I'm pretty new to real estate investing (hoping to buy my first property by the end of the year). The part that still confuses me a little is the loan process. Does somebody mind helping me understand the process for financing BRRRR deals OUT of state. Do you have to use a bank in the state that you're buying the property in? What about if you use a hard money lender? For those that use hard money lenders, do you typically get a bank on board with refinancing after you've remodeled, or do you start working with a bank from the very beginning? Do banks lenders have a problem with a fact that you're using a hard money lender for the initial loan?

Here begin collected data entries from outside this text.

DFT results

compound & space group & system & functional & result & experiment \\
\hline
TlIn3S5 & C2/m & - & AMSET (on r2SCAN's bands) & electron mobility in the photodiode 11.0 cm²/Vs; hole drift mobility in the photodiode 4.6 cm²/Vs & - \\
GdSeF & P4/nmm & - & HSE06 with independent particles & ion-clamped IPA dielectric constant computed on HSE06 bands 5.88; optical absorption coefficient at 248 nm (HSE06 bands) 50.40 per μm & - \\
BaSn3O4 & P-62c & - & Boltzmann equation in r2SCAN & off-diagonal share of the lattice thermal conductivity at 300 K from r2SCAN Boltzmann transport 5.13 %; κL,max/κL,min at 300 K (r2SCAN, BTE) 3.72; κ_lat along the lowest-conductivity axis (T = 300 K, r²SCAN) 1.85 W/m-K; r2SCAN Boltzmann-equation mean phonon linewidth relative to frequency at 300 K 2.62 %; average κL at 300 K (BTE, r2SCAN) 3.53 W/m-K & - \\
Zr5InPb3 & P63/mcm & - & r2SCAN, with independent particles & imaginary refractive index k of the film at 365 nm 2.46; film RI at 365 nm 2.89 & - \\
BaMn3O6 & C2/m & - & r2SCAN & calculated band gap 0.00 eV & - \\
BZT (barium zinc tantalum oxide) & - & - & r2SCANh & total magnetic moment per atom 0.00 μB/atom & - \\
CdBeS2 & Pna21 & temperature: 300, carriers: holes, doping: 19 & r2SCAN & AMSET-calculated p-type mobility at 300 K along the axis with the second-highest mobility 14 cm²/Vs; relative contribution of polar optical phonons to hole scattering in the pure crystal at 300 K 95 %; inverse hole lifetime due to polar phonons in the impurity-free crystal at 300 K 86.6 per ps; hole mobility at p = 10¹⁹ cm⁻³ and 300 K (AMSET) 17 cm²/Vs; electrical conductivity σ computed with AMSET for 10¹⁹ cm⁻³ hole doping at 300 K 27 S/cm; doping-optimised p-type AMSET power factor along the most favourable axis at 300 K 22.0 μW/(cm K²) & - \\
PbBi2Nb2O9 & I4/mmm & - & Meep, on r2SCAN with the gap of HSE06 & efficiency of one zone of a flat lens at a wavelength of 532 nm 62.6 % & - \\
(0 2 1) Fe5Pt surface & Cmmm & - & r2SCAN & γ_surf 2.40 J m-2 & - \\
(1 1 1) Ti3ZnO surface & Pm-3m & - & r2SCAN & γ_surf 1.80 J m-2 & - \\
cadmium carbodiimide (CdCN2) & R-3m & - & optB86b-vdW & ΔEf 0.02 eV atom⁻¹ & - \\
Cd5Te4S & I-4 & temperature: 600, bands: hse06, carriers: electrons, doping: 19 & AMSET without the carriers' screening of phonons (r2SCAN's bands fitted to HSE06's, with spin-orbit coupling) & electron mobility at 600 K (AMSET) 189 cm²/Vs; μe (AMSET, 600 K, second-best axis) 191 cm²/Vs; POP share of the total electron scattering rate at 600 K (pure crystal) 97 %; intrinsic electron–polar-phonon scattering rate at 600 K 72.2 per ps; μn from AMSET at 600 K and 10¹⁹ electrons/cm³ 141 cm²/Vs; electrical conductivity at an electron concentration of 10¹⁹ cm⁻³ and 600 K (AMSET) 226 S/cm & - \\
sulvanite-type Cu3NbTe4 & - & temperature: 600, bands: hse06, carriers: holes, doping: 19 & perturbation theory (r2SCAN) & clamped-ion permittivity ε∞ used for AMSET transport calculations 9.0 & - \\
MnPtSb & F-43m & - & r2SCAN & calculated density 10.30 g/cc; decomposition energy (negative if stable) -40 meV per atom; E_coh per atom 4.43 eV atom⁻¹; Fermi-level density of states 0.30 per eV per atom & density = 10.38 g/cm³ (C1b, slowly cooled from 850 C, ordered) \\
(1 0 0) CaCu3Ga2 surface & Cmmm & - & r2SCAN & γ_surf 1.16 J m-2 & - \\
FeSn3 & Cmce & - & r2SCAN & calculated density 7.49 g/cc; decomposition energy (negative if stable) 160 meV per atom; E_coh per atom 3.45 eV atom⁻¹; Fermi-level density of states 0.41 per eV per atom & - \\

@Kyle Nield You can use any bank who can lend in that State. You have to know how much you will be eligible for so you don't face problem for refinancing the loan. You should start working before you take a project in your hand. As long you are doing rate and term refinancing you can refinance any time but if you want to cash out you need to wait 6 month under conventional loan.
Thanks @Harjeet Bhatti . I'm assuming there's no seasoning period to cash out if the initial loan is from a hard money lender?
@Kyle Nield if you are in the 1-4 unit space then you can just use a mortgage broker from one of the larger national players for the cash out. My guy works for Loan Depot, and I know he was able to work in most states. For the seasoning period, I am seeing 6 months seasoning still and you will want to make sure your hard money loan is recorded as a mortgage so you don't have issues down the line.
@Kyle Nield No waiting period if its rate and term refinance. You have to wait 6 month if its cash out.
@Kyle Nield thanks for posting. You have some good suggestions above and I just wanted to reinforce to start working with your permanent lender (the REFI step) before you make an offer. We call it getting prequalified. Being prequalified will tell you what your payments, rate, LTV will all be on your REFI step. And that could tell you if you need to modify your initial offer. So if you get prequalified for 80% LTV.....but your property needs 85% LTV to BUY and REHAB....and you want to keep your out of pocket at $0....then maybe we should reduce our initial offer by 5% so you BUY and REHAB at 80%. I hope that makes sense how I am describing all of this.
Anyway, feel free to ask anything additional if you need. Thanks!